• [TASK DETAILS] Every line of the listing that contains the word "atomic" is to be copied out.

• [DATA UNDER STUDY]
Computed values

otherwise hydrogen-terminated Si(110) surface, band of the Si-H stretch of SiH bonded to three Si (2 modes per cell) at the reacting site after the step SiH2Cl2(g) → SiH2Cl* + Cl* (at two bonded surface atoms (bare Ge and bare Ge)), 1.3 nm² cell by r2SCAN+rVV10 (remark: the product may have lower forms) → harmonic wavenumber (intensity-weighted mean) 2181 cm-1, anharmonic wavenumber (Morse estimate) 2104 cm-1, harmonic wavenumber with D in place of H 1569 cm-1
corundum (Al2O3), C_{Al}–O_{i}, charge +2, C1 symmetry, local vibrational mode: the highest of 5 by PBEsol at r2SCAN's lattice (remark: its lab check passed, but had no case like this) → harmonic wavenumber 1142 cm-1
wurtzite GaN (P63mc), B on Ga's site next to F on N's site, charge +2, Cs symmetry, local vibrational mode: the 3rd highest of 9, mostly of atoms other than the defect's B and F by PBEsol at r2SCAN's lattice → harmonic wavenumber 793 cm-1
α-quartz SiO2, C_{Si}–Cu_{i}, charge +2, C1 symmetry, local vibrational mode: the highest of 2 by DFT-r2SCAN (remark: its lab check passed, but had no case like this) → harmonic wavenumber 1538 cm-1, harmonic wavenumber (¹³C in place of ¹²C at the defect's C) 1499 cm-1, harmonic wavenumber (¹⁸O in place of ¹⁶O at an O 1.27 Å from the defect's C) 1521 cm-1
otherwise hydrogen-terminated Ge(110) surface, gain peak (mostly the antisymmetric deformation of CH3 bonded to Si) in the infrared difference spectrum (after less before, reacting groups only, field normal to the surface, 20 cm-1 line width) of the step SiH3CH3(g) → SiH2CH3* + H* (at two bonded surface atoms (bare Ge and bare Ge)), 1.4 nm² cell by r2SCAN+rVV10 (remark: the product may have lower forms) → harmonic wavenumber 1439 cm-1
==
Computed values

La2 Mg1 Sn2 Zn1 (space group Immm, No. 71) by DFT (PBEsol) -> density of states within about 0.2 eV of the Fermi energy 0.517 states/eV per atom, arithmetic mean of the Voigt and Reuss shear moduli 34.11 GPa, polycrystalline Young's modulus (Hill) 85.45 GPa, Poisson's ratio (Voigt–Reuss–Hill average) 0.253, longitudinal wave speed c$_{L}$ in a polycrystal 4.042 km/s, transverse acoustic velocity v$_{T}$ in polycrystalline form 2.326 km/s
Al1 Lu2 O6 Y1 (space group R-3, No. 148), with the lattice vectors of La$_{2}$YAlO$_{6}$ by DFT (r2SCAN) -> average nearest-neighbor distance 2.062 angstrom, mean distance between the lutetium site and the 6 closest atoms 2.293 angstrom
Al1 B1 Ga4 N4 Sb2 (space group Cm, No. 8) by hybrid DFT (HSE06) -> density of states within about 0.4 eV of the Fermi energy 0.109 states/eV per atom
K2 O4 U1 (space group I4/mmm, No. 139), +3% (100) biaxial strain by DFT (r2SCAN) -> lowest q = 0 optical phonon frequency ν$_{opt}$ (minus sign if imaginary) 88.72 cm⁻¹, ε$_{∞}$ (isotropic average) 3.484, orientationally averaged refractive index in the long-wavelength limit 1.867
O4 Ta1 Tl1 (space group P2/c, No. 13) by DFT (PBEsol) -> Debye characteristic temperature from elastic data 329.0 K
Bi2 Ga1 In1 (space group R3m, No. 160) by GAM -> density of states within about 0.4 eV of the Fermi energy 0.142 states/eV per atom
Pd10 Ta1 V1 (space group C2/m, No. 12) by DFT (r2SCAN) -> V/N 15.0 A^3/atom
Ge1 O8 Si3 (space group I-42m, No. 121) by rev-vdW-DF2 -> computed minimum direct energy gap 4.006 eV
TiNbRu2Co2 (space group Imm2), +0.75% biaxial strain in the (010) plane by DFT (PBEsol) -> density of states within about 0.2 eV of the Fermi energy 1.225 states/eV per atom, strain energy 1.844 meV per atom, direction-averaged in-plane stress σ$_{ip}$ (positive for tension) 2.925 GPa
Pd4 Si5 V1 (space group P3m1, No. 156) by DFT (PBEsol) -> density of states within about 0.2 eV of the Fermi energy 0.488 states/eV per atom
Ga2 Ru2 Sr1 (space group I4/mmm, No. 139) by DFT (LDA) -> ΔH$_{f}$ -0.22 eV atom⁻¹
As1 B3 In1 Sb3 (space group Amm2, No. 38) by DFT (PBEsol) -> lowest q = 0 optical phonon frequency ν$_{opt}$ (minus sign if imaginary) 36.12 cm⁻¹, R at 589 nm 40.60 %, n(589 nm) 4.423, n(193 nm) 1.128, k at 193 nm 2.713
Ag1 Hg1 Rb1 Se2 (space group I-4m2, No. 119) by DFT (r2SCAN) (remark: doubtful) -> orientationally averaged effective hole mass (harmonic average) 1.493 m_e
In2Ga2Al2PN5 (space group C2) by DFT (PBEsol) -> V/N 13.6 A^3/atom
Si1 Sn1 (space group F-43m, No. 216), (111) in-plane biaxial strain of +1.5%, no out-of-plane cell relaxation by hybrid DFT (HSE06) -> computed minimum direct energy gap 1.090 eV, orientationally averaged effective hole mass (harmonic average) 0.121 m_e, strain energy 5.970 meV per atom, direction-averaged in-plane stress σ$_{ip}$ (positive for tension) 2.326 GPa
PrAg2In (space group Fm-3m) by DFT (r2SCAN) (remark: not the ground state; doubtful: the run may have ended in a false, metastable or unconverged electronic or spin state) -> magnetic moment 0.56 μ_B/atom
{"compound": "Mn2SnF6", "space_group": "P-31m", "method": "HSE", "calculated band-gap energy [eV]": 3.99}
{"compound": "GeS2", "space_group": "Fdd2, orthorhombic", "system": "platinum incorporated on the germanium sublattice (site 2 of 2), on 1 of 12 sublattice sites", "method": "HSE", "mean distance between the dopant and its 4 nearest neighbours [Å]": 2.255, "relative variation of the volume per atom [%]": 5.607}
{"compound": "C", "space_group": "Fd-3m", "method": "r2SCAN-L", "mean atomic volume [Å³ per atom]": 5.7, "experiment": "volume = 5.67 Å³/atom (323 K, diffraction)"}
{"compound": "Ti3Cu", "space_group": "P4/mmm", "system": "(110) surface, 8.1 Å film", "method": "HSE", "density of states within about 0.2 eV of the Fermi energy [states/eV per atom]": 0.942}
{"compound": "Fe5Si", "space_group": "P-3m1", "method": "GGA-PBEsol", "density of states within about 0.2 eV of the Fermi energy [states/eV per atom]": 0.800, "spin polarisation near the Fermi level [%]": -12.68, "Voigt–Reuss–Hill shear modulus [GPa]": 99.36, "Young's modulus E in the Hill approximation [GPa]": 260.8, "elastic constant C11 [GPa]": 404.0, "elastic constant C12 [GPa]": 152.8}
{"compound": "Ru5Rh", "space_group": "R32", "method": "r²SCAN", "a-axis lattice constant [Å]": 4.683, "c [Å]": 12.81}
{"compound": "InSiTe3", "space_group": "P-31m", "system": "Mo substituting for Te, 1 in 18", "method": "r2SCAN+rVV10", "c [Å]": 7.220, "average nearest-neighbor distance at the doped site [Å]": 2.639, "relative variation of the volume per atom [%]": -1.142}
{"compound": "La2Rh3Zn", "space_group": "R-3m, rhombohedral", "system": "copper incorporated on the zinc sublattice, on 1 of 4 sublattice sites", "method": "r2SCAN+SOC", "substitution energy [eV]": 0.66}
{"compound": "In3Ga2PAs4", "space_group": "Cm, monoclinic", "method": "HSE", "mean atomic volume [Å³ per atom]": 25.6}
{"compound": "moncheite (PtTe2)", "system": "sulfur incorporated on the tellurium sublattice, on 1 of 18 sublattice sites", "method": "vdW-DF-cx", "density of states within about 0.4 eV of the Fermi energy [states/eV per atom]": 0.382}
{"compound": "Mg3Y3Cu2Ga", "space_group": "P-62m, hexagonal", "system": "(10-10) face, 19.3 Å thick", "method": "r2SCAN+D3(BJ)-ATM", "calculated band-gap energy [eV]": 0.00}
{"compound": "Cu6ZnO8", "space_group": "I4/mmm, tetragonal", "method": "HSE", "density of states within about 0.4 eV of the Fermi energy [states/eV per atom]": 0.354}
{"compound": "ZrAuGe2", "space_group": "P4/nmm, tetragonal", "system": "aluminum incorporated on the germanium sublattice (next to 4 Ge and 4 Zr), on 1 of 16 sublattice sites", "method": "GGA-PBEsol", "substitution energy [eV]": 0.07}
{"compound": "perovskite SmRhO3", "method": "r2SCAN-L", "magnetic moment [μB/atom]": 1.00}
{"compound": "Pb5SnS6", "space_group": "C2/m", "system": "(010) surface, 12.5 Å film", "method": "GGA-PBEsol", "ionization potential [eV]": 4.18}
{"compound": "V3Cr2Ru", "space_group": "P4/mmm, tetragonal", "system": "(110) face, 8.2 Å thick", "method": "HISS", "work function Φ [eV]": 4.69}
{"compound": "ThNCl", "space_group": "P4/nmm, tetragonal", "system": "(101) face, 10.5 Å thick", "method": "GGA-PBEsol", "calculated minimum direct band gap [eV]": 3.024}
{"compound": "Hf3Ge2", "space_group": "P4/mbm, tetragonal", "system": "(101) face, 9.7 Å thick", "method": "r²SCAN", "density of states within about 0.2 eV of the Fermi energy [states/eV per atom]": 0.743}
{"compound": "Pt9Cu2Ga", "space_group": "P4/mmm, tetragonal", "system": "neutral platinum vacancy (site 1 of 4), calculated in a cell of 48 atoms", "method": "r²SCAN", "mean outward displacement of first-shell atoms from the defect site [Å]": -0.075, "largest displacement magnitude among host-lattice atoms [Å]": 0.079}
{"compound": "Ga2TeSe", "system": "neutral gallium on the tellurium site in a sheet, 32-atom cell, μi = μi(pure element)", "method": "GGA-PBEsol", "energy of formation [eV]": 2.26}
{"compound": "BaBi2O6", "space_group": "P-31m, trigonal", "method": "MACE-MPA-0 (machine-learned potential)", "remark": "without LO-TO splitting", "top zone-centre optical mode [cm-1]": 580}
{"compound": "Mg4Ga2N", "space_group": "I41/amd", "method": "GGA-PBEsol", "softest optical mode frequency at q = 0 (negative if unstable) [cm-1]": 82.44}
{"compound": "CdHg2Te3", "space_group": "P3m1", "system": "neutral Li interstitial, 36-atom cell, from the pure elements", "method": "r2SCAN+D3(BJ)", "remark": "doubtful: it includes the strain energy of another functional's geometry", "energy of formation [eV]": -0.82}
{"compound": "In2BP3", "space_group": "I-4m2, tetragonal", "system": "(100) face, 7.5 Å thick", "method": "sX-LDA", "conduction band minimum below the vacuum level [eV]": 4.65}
---
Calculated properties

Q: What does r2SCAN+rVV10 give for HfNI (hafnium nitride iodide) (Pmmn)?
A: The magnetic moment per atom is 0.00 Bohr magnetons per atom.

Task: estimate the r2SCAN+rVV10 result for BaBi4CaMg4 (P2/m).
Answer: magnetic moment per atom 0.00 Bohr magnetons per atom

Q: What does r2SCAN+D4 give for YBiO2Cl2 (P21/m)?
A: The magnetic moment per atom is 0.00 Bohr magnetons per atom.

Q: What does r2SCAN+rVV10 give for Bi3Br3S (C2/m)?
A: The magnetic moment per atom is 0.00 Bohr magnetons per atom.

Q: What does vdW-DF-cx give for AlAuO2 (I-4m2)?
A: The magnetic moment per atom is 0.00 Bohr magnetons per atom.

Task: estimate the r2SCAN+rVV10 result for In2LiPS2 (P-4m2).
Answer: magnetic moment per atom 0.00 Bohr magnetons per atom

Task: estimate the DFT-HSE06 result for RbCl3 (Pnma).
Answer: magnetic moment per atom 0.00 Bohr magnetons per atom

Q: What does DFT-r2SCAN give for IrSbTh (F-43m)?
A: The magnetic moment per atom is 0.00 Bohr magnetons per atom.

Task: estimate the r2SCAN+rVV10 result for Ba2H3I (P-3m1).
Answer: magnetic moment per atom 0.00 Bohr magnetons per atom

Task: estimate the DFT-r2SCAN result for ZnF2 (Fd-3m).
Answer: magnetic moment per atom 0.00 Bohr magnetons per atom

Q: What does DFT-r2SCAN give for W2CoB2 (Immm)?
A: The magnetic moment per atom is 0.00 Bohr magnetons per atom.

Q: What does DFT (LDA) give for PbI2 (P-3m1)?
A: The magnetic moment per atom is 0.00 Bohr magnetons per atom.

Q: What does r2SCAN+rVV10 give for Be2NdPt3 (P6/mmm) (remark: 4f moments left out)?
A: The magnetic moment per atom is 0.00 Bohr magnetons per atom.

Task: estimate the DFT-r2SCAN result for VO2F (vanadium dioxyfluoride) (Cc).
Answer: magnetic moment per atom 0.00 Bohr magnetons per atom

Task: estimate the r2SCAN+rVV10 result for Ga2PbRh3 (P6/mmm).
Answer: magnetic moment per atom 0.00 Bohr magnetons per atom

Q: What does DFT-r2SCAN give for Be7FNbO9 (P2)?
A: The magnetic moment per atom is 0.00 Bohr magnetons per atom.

• [WRITTEN SOLUTION]
{"compound": "C", "space_group": "Fd-3m", "method": "r2SCAN-L", "mean atomic volume [Å³ per atom]": 5.7, "experiment": "volume = 5.67 Å³/atom (323 K, diffraction)"}
{"compound": "In3Ga2PAs4", "space_group": "Cm, monoclinic", "method": "HSE", "mean atomic volume [Å³ per atom]": 25.6}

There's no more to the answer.